Activity list |
• 1. List every bracketed reference number in the text on splitting the Toolbx system tests, each with the single word or version number that comes directly before it.
• 2. According to the text on splitting the Toolbx system tests, which commit already added a dependency on Bats >= 1.10.0?

Reading passage |
──────

Unfortunately, Zuul's max-job-timeout setting defaults to an upper limit
of 3 hours or 10800 seconds for jobs [1], and this is what Software
Factory uses [2]. So, there comes a point beyond which the CI can't be
prevented from timing out by increasing the timeout.
One way of scaling past this maximum time limit is to run the tests in
parallel across multiple nodes. This has been implemented by splitting
the system tests into different groups, which are run separately by
different nodes.
First, the tests were grouped into those that test commands and options
accepted by the toolbox(1) binary, and those that test the runtime
environment within the Toolbx containers. The first group has more
tests, but runs faster, because many of them test error handling and
don't do much I/O.
The runtime environment tests take especially long on Fedora Rawhide
nodes, which are often slower than the stable Fedora nodes. Possibly
because Rawhide uses Linux kernels that are built with debugging
enabled, which makes it slower. Therefore, this group of tests were
further split for Rawhide nodes by the Toolbx images they use. Apart
from reducing the number of tests in each group, this should also reduce
the amount of time spent in downloading the images.
The split has been implemented with Bats' tagging system that is
available from Bats 1.8.0 [3]. Fortunately, commit 87eaeea
already added a dependency on Bats >= 1.10.0. So, there's nothing to
worry about.

──────

The data |
Computed values

When the antipolar Pbca phase of ZrO<sub>2</sub> with Ca substituted on 3.12% of the cation sites and 1.56% of the O sites vacant for charge compensation (clamped to the polar phase's (001) plane at +2% biaxial strain, in its own lowest orientation, one quasi-random Zr31CaO63 cell) is calculated with PBEsol (remark: not checked against measurements), the minimum pseudocubic lattice parameter is 4.952 Å, the second-longest pseudocubic lattice parameter is 5.156 Å and the length of the longest pseudocubic cell edge is 5.364 Å. We ran LDA on the tetragonal (P42/nmc) phase of ZrO<sub>2</sub> doped with Gd on 6.25% of cation sites, with 1.56% of the O sites vacant for charge compensation (clamped to the polar phase's (001) plane at -2% biaxial strain, in its own lowest orientation, one quasi-random Zr30Gd2O63 cell) (remark: not checked against measurements) and found that its minimum pseudocubic lattice parameter is 4.942 Å, its second-longest pseudocubic lattice parameter is 5.089 Å and its length of the longest pseudocubic cell edge is 5.111 Å. We ran LDA on the antipolar Pbca phase of HfO<sub>2</sub> with Sr substituted on 6.25% of the cation sites and 3.12% of the O sites vacant for charge compensation (stress-free, one quasi-random Hf30Sr2O62 cell) (remark: not checked against measurements) and found that its minimum pseudocubic lattice parameter is 4.986 Å, its second-longest pseudocubic lattice parameter is 5.076 Å and its length of the longest pseudocubic cell edge is 5.156 Å. We ran r2SCAN on Hf<sub>0.5</sub>Zr<sub>0.5</sub>O<sub>2</sub> with the monoclinic P21/c structure, Y acceptors on 12.5% of the cation sublattice, O-site vacancies (3.12%) providing charge compensation (stress-free, one quasi-random Hf14Zr14Y4O62 cell) and found that its minimum pseudocubic lattice parameter is 5.179 Å, its second-longest pseudocubic lattice parameter is 5.222 Å and its length of the longest pseudocubic cell edge is 5.336 Å. When monoclinic (P21/c) HfO2 with Y on 3.12% of the cation sites, Gd on 3.12% of the cation sites and compensating vacancies on 1.56% of the O sites (stress-free, one quasi-random Hf30YGdO63 cell) is calculated with LDA (remark: not checked against measurements), the minimum pseudocubic lattice parameter is 5.073 Å, the second-longest pseudocubic lattice parameter is 5.157 Å and the length of the longest pseudocubic cell edge is 5.235 Å. We ran PBEsol on monoclinic P21/c ZrO<sub>2</sub> (clamped to the polar phase's (111) plane at +2% biaxial strain, in its own lowest orientation) (remark: not checked against measurements) and found that its minimum pseudocubic lattice parameter is 4.957 Å, its second-longest pseudocubic lattice parameter is 5.118 Å and its length of the longest pseudocubic cell edge is 5.334 Å. When P21/c HfO<sub>2</sub> with 6.25% of the cations replaced by Ti (clamped to the polar phase's (111) plane at +3% biaxial strain, in its own lowest orientation, one quasi-random Hf30Ti2O64 cell) is calculated with LDA (remark: not checked against measurements), the minimum pseudocubic lattice parameter is 4.891 Å, the second-longest pseudocubic lattice parameter is 5.060 Å and the length of the longest pseudocubic cell edge is 5.265 Å. We ran r2SCAN+rVV10 on P21/c ZrO<sub>2</sub> with N substituting on 3.12% of anion sites, charge-balanced by O vacancies at 1.56% site concentration (clamped to the polar phase's (111) plane at -2% biaxial strain, in its own lowest orientation, Zr32O61N2 cell) (remark: not checked against measurements; the monoclinic phase is strongly distorted) and found that its minimum pseudocubic lattice parameter is 5.075 Å, its second-longest pseudocubic lattice parameter is 5.162 Å and its length of the longest pseudocubic cell edge is 5.345 Å. When tetragonal (P42/nmc) Hf0.5Zr0.5O2 with Sr on 9.38% of the cation sites and compensating vacancies on 4.69% of the O sites (stress-free, one quasi-random Zr15Hf14Sr3O61 cell) is calculated with PBEsol (remark: not checked against measurements; the tetragonal cell is distorted, and is tetragonal only on average; nearer to cubic than to tetragonal), the minimum pseudocubic lattice parameter is 5.114 Å, the second-longest pseudocubic lattice parameter is 5.122 Å and the length of the longest pseudocubic cell edge is 5.135 Å. When Ge-substituted Pca2₁ Hf<sub>0.5</sub>Zr<sub>0.5</sub>O<sub>2</sub>, 6.25% of cation sites (clamped to the polar phase's (001) plane at -3% biaxial strain, in its own lowest orientation, one quasi-random Hf15Zr15Ge2O64 cell) is calculated with LDA (remark: not checked against measurements), the minimum pseudocubic lattice parameter is 4.827 Å, the second-longest pseudocubic lattice parameter is 5.058 Å and the length of the longest pseudocubic cell edge is 5.261 Å. When antipolar orthorhombic (Pbca) HfO2 with Ta on 6.25% of the cation sites and N on 3.12% of the anion sites (stress-free, one quasi-random Hf30Ta2O62N2 cell) is calculated with r2SCAN+rVV10 (remark: not checked against measurements), the minimum pseudocubic lattice parameter is 4.985 Å, the second-longest pseudocubic lattice parameter is 5.046 Å and the length of the longest pseudocubic cell edge is 5.212 Å. When P21/c HfO<sub>2</sub> with 3.12% of the cations replaced by C (stress-free, one quasi-random Hf31CO64 cell) is calculated with PBEsol (remark: not checked against measurements), the minimum pseudocubic lattice parameter is 5.115 Å, the second-longest pseudocubic lattice parameter is 5.160 Å and the length of the longest pseudocubic cell edge is 5.283 Å. We ran LDA on tetragonal Hf<sub>0.5</sub>Zr<sub>0.5</sub>O<sub>2</sub> (P42/nmc) whose cation sites are 12.5% Gd and 6.25% Ge and whose O sites are 3.12% vacant for charge compensation (stress-free, one quasi-random Hf13Zr13Gd4Ge2O62 cell) (remark: not checked against measurements) and found that its minimum pseudocubic lattice parameter is 5.046 Å, its second-longest pseudocubic lattice parameter is 5.082 Å and its length of the longest pseudocubic cell edge is 5.092 Å. We ran HSE06 on tetragonal ZrO<sub>2</sub>:Ce (P42/nmc, Ce at 12.5% of cations) (stress-free, one quasi-random Zr28Ce4O64 cell) (remark: not checked against measurements) and found that its minimum pseudocubic lattice parameter is 5.116 Å, its second-longest pseudocubic lattice parameter is 5.118 Å and its length of the longest pseudocubic cell edge is 5.234 Å. We ran r2SCAN on the antipolar Pbca phase of Hf<sub>0.5</sub>Zr<sub>0.5</sub>O<sub>2</sub> with Ga substituted on 6.25% of the cation sites and 1.56% of the O sites vacant for charge compensation (clamped to the polar phase's (111) plane at +3% biaxial strain, in its own lowest orientation, one quasi-random Hf15Zr15Ga2O63 cell) (remark: not checked against measurements) and found that its minimum pseudocubic lattice parameter is 5.092 Å, its second-longest pseudocubic lattice parameter is 5.138 Å and its length of the longest pseudocubic cell edge is 5.288 Å. When tetragonal HfO<sub>2</sub>:Ti (P42/nmc, Ti at 12.5% of cations) (clamped to the polar phase's (001) plane at 0% biaxial strain, in its own lowest orientation, one quasi-random Hf28Ti4O64 cell) is calculated with PBEsol (remark: not checked against measurements; the tetragonal cell is distorted, and is tetragonal only on average), the minimum pseudocubic lattice parameter is 4.977 Å, the second-longest pseudocubic lattice parameter is 5.056 Å and the length of the longest pseudocubic cell edge is 5.208 Å. We ran r2SCAN on Si-substituted Pbca HfO<sub>2</sub> (antipolar orthorhombic), Si/(all cations) = 6.25% (clamped to the polar phase's (111) plane at +2% biaxial strain, in its own lowest orientation, one quasi-random Hf30Si2O64 cell) (remark: not checked against measurements) and found that its minimum pseudocubic lattice parameter is 5.052 Å, its second-longest pseudocubic lattice parameter is 5.091 Å and its length of the longest pseudocubic cell edge is 5.252 Å. We ran r2SCAN on Hf<sub>0.5</sub>Zr<sub>0.5</sub>O<sub>2</sub> in the tetragonal P42/nmc phase with 3.12% gadolinium and 3.12% tantalum substitution on the cation sublattice (stress-free, one quasi-random Hf15Zr15GdTaO64 cell) (remark: not checked against measurements) and found that its minimum pseudocubic lattice parameter is 5.083 Å, its second-longest pseudocubic lattice parameter is 5.086 Å and its length of the longest pseudocubic cell edge is 5.231 Å. We ran r2SCAN+rVV10 on tetragonal Hf<sub>0.5</sub>Zr<sub>0.5</sub>O<sub>2</sub> (P42/nmc) whose cation sites are 6.25% Ga and 6.25% Sc and whose O sites are 3.12% vacant for charge compensation (stress-free, one quasi-random Hf14Zr14Ga2Sc2O62 cell) (remark: not checked against measurements) and found that its minimum pseudocubic lattice parameter is 5.066 Å, its second-longest pseudocubic lattice parameter is 5.080 Å and its length of the longest pseudocubic cell edge is 5.083 Å. We ran r2SCAN on t-phase ZrO<sub>2</sub> (P42/nmc) doped with 3.12% La (cation-site basis) and 1.56% Cl (anion-site basis) (stress-free, one quasi-random Zr31LaO63Cl cell) (remark: not checked against measurements; the tetragonal cell is distorted, and is tetragonal only on average) and found that its minimum pseudocubic lattice parameter is 5.147 Å, its second-longest pseudocubic lattice parameter is 5.149 Å and its length of the longest pseudocubic cell edge is 5.322 Å. When ZrO<sub>2</sub> with the monoclinic P21/c structure, Yb acceptors on 6.25% of the cation sublattice, O-site vacancies (1.56%) providing charge compensation (stress-free, one quasi-random Zr30Yb2O63 cell) is calculated with r2SCAN (remark: not checked against measurements), the minimum pseudocubic lattice parameter is 5.170 Å, the second-longest pseudocubic lattice parameter is 5.235 Å and the length of the longest pseudocubic cell edge is 5.339 Å. We ran LDA on tetragonal HfO<sub>2</sub> (P42/nmc) whose cation sites are 6.25% Y and 6.25% Gd and whose O sites are 3.12% vacant for charge compensation (stress-free, one quasi-random Hf28Y2Gd2O62 cell) (remark: not checked against measurements; the tetragonal cell is distorted, and is tetragonal only on average) and found that its minimum pseudocubic lattice parameter is 5.058 Å, its second-longest pseudocubic lattice parameter is 5.062 Å and its length of the longest pseudocubic cell edge is 5.078 Å. We ran r2SCAN on antipolar Pbca ZrO<sub>2</sub> co-doped with 12.5% La and 6.25% Ti on the cation sublattice and charge-compensated by 3.12% vacancies on the O sublattice (stress-free, one quasi-random Zr26La4Ti2O62 cell) (remark: not checked against measurements) and found that its minimum pseudocubic lattice parameter is 5.108 Å, its second-longest pseudocubic lattice parameter is 5.183 Å and its length of the longest pseudocubic cell edge is 5.307 Å. When HfO<sub>2</sub> with the monoclinic P21/c structure, Al acceptors on 6.25% of the cation sublattice, O-site vacancies (1.56%) providing charge compensation (clamped to the polar phase's (111) plane at +1% biaxial strain, in its own lowest orientation, one quasi-random Hf30Al2O63 cell) is calculated with PBEsol (remark: not checked against measurements; the monoclinic phase is strongly distorted), the minimum pseudocubic lattice parameter is 5.031 Å, the second-longest pseudocubic lattice parameter is 5.157 Å and the length of the longest pseudocubic cell edge is 5.406 Å.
Computed values

Formula  Space group  System  Functional  Surface energy [J m⁻²]
intermetallic CrIn₄(321) slab  Im3̄m  -  r²SCAN  0.77
silver lead fluoride (AgPbF₆)  P1̄  (100) facet  r²SCAN  0.17
HgZn2Te2Se  Cmc21  (010) surface  r2SCAN+rVV10  0.34
manganese iron silicide (Mn₃FeSi₄)  R3  (0001) facet  r²SCAN  2.06
Sc6Ni2Pd  Immm  (011) surface, no spin  r²SCAN  1.32
intermetallic Pr₄CoSn₈(112) slab  Pmm2  -  r²SCAN  0.89
sodium silver fluoride (NaAgF₄)  I4/mcm  (112) facet  r²SCAN  0.34
Ca3SbP  Pm-3m  (110) surface  r2SCAN+rVV10  0.45
Al(SeH)Se  Pm  (010) surface  r²SCAN  0.76
LiGeCl₃(011̄2) slab  R3c  -  r2SCAN+rVV10  0.18
cubic perovskite cesium tin chloride(310) slab  -  -  r2SCAN+rVV10  0.17
intermetallic Mn₂Pd₃(105) slab  I4/mmm  -  r²SCAN  1.55
lithium barium gallium germanide (Li₂BaGa₂Ge₂)  R3̄m  (101̄4) facet  r²SCAN  0.58
intermetallic MnCo₈(100) slab  I4/mmm  -  r²SCAN  2.54
potassium magnesium phosphide (KMgP)  P4/nmm  (001) facet  r²SCAN  0.18
hafnium vanadium silicide (HfVSi)  P4/nmm  (001) facet  r²SCAN  2.44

──────

Results for the exercise |
• 1.
- [1]: "jobs"
- [2]: "uses"
- [3]: "1.8.0"

• 2. 87eaeea